Wow. A blast from the past. The kid from Lucas. The guy whose posters had adorned my walls. He made me laugh in The Lost Boys. He was brilliant, and then he'd fallen apart with drug abuse. He hadn't been able to handle it and had become one of THOSE actors. He used to be one of my idols and then he fell apart and I'd wondered why this happens. And now he was talking to me on the phone.

I played it cool, and said, "Oh... hi, I didn't realize it was you." He laughed and was happy I actually knew who he was, and then we began chatting about the idea of the book. I told him that, to be honest, if he holds back on anything people won't want to read it. I said there have been lots of biographies about child stars who'd fallen apart and had come back again, and what he needed to do was reinvent the idea. I said, "If you could actually write a book that allowed us to actually see why you fell apart, tell us what was going through your head, make us finally start to understand the immense pressures these child stars are under and how moving into adulthood is such a terrible, yet inevitable thing, I think this book could do really well. And... if we do it right... it might actually help others." He liked that idea a lot. He told me he'd hooked up with another writer and he was really keen. I told him if he's in Toronto, to just give me a shout when he's got some time and come on in and we'll talk about it, just like I would do with any writer. He said he'd love that, he'd call me the following week.

He didn't call back.

About a year later, out of the blue, I heard from him again. This time he told me that he'd been really busy but he was really excited because he was working on a show called The Two Coreys that was upcoming, and he told me all about it, what it was going to be about, how they were filming it, and how it was going to put him and his former best friend, Corey Feldman, back into the limelight. He then said he was really keen to do the book again. I asked if he was still hooked up with another writer. He said yes, he was, and I said I'd really like to meet up with that writer. If you're busy, could you have him come into the office and talk to me? I asked. I wanted to talk to the person who would be writing it and get a sense from him that he thought Corey might actually come through with the book. Since his interest seemed to be awfully keen, followed by no interest whatsoever, and then suddenly really keen again, I needed to know that if I were to go ahead with this book, Corey wouldn't lose interest after two weeks, something I've seen happen with better-known writers working on memoirs. I didn't tell him all of this, and instead just said that I'd love to meet with the other writer and get a sense of what the book would be like. He said he'd love to come along, too, and meet me and discuss it. He said he was really really excited and he'd thought through everything I'd told him a year before, began saying a lot of it back to me, and wanted to discuss it. I said great, when's good for you? He said he'd give me a call back, and was just thrilled that I was still interested.
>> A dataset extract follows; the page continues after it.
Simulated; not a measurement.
{"formula": "BaWO4", "space_group": "I4_1/a", "property": "vacancy", "of": {"defect": "W vacancy", "charge": 0}, "method": {"name": "r²SCAN supercell, relaxed in a fixed cell", "program": "our DFT code", "known_error": "In 25 pure metals the vacancy's energy was 0.3 eV from the measured one on average and up to 1.1 eV off, and five vacancies other than O's in compounds with a gap were 0.2 to 1.1 eV too low; no alloy or metallic compound was checked, and of magnetic compounds only two oxides, whose O vacancies were 0.3 and 0.9 eV too high."}, "notes": ["It is in a supercell of 60 atoms that repeats every 10.9 Å.", "In the compound the chemical potential of W is at most its element's, and wherever it is lower, the vacancy costs less by as much.", "Only the neutral defect was calculated, though in a crystal with a gap a charged one may cost less.", "The values leave out spin–orbit coupling.", "The remaining notes are on the crystal's structure and ground state.", "In a wide-gap oxide of Ti, V, Nb, Ta, Mo or W, the gap in r²SCAN is typically 0 to 15% below the measured edge of absorption, by our tests."], "caution": "Some of these results are doubtful; see the notes after them.", "values": {"formation_energy_with_its_atom_put_in_its_element_eV": 13.28, "element_as": "bcc W (space group Im-3m)", "change_of_net_moment_muB": 0.0, "is_lower_by_another_search": true}, "structure": {"origin_choice": 2, "cell": {"a": 5.644, "c": 12.683}, "sites": [["Ba", "4a", 0, 0.25, 0.125], ["W", "4b", 0, 0.25, 0.625], ["O", "16f", 0.125, 0.0197, 0.7036]], "relaxed_in": "r²SCAN", "starting_structure": "a calculated one from the Materials Project"}, "ground_state": {"method": "r²SCAN", "program": "our DFT code", "energy_above_hull_meV_per_atom": 0, "magnetic_order": "none"}, "notes_on_the_results": {"notes": ["With no atom moved, it would take 23.92 eV in a run without spin, and perhaps far less with spin.", "Relaxing moves the nearest atoms: 4 O by between 1.10 Å inwards and 0.03 Å outwards. That counts only the distance from the site, and the whole move is up to 1.60 Å. The distances that shorten by 0.4 Å or more, to under 3.6 Å, are 2 O–O from 2.89 to 1.39 Å, 1 O–O from 2.89 to 1.57 Å, 1 Ba–O from 3.97 to 3.37 Å, 1 Ba–O from 4.74 to 3.60 Å and 2 O–O from 2.96 to 2.44 Å.", "The crystal's gap in r²SCAN is 5.25 eV, and the vacancy leaves 2.0 electrons in it, about 1.4 eV above the valence band, and 4.0 electrons in it, about 2.3 eV above the valence band.", "One Ba lies 7.1 Å away, about as far as the supercell reaches, yet its bond to one O, which is 4.3 Å from the defect, goes from 2.79 to 2.94 Å. So the distortion may be that of the defect and its copies together, and a lone one's may differ. A learned potential (PET-OMat) gave DFT its first guess. It also pushed the atoms around this vacancy to look for other minima, and the lowest that it reached in that way led DFT to a higher form. Four further starting structures for DFT had a new bond or two between the vacancy's anions. One of those gave the lowest form. Also relaxed: the same site from a pushed guess, 0.03 eV higher (its largest move is O's 1.93 Å, its shortest new contact is O–O at 1.34 Å and its highest filled level lies about 1.3 eV above the valence band); the same site from the undistorted crystal, 0.06 eV higher (its largest move is O's 2.03 Å, its shortest new contact is O–O at 1.32 Å and its highest filled level lies about 2.8 eV above the valence band); the same site from a starting structure with bonded anions, 0.64 eV higher (its largest move is O's 1.45 Å, its shortest new contact is O–O at 1.30 Å and its highest filled level lies about 3.3 eV above the valence band).", "Our separate study of its charges, by VASP in the same functional, gave the neutral vacancy 12.85 eV against its element. So a lower form may have been missed here, though that study's supercell and single k-point may account for a few tenths of an eV.", "The remaining notes are on the crystal's structure and ground state.", "The crystal's relaxation began in space group C2/c with 12 atoms in the primitive cell, and ended within 0.03 Å of the higher symmetry of space group I4_1/a."]}, "run_times": {"this_property": ["The learned potential PET-OMat, relaxations of a supercell with a vacancy (59 atoms, 1 defect position): 2.2 min on 16 vCPUs (AMD EPYC).", "Our DFT code, r²SCAN relaxation in a fixed cell, 8 runs (2×2×2 k-mesh): from 25 s (60 atoms, 5 steps) to 1.7 min (59 atoms, 20 steps) on 16 vCPUs (AMD EPYC), summing to 8.5 min.", "Our DFT code, r²SCAN single point, 17 runs (59 atoms): from 17 s to 86 s (both of those: 2×2×2 k-mesh, spin-polarised) on 16 vCPUs (AMD EPYC), summing to 9.9 min.", "Our DFT code, r²SCAN single point, 2 runs (12 atoms): 5 s (40 k-points) and 15 s (120 k-points) on 4 vCPUs (AMD EPYC).", "Together these used 5.5 vCPU-hours.", "Its runs, timed or not, include those on the perfect crystal, but not any shared ones behind its element's energy."]}}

I never heard from him again.

About 18 months or maybe even 2 years after that I was emailed by a guy in L.A. who said he was an agent representing Corey Haim, and that Corey was interested in writing his memoir. I got on the phone to the guy and told him that I'd talked to Corey twice previously, and that I had been interested in the book but I wasn't so sure Corey was. I said if I could meet him I could tell him exactly what would be expected of him in the months to come, and he could look at everything and then decide whether or not he could actually do this. I asked how he was doing and he said the negative publicity from The Two Coreys had hurt him a lot, but he was doing well considering, hadn't fallen off the wagon, and was finding things to keep him occupied like art. I said that was great, and if the book helps keep him further occupied that would be a good thing. I added that I really hoped this is something he would want to do, but I needed some proof from their end that he would actually be on board for the long haul. The agent absolutely agreed, and he'd said that every time Corey talked to him about it, he kept mentioning me. I said that was great, let's set something up. Perfect, said the agent. I'll check with the writer and Corey, and get back to you.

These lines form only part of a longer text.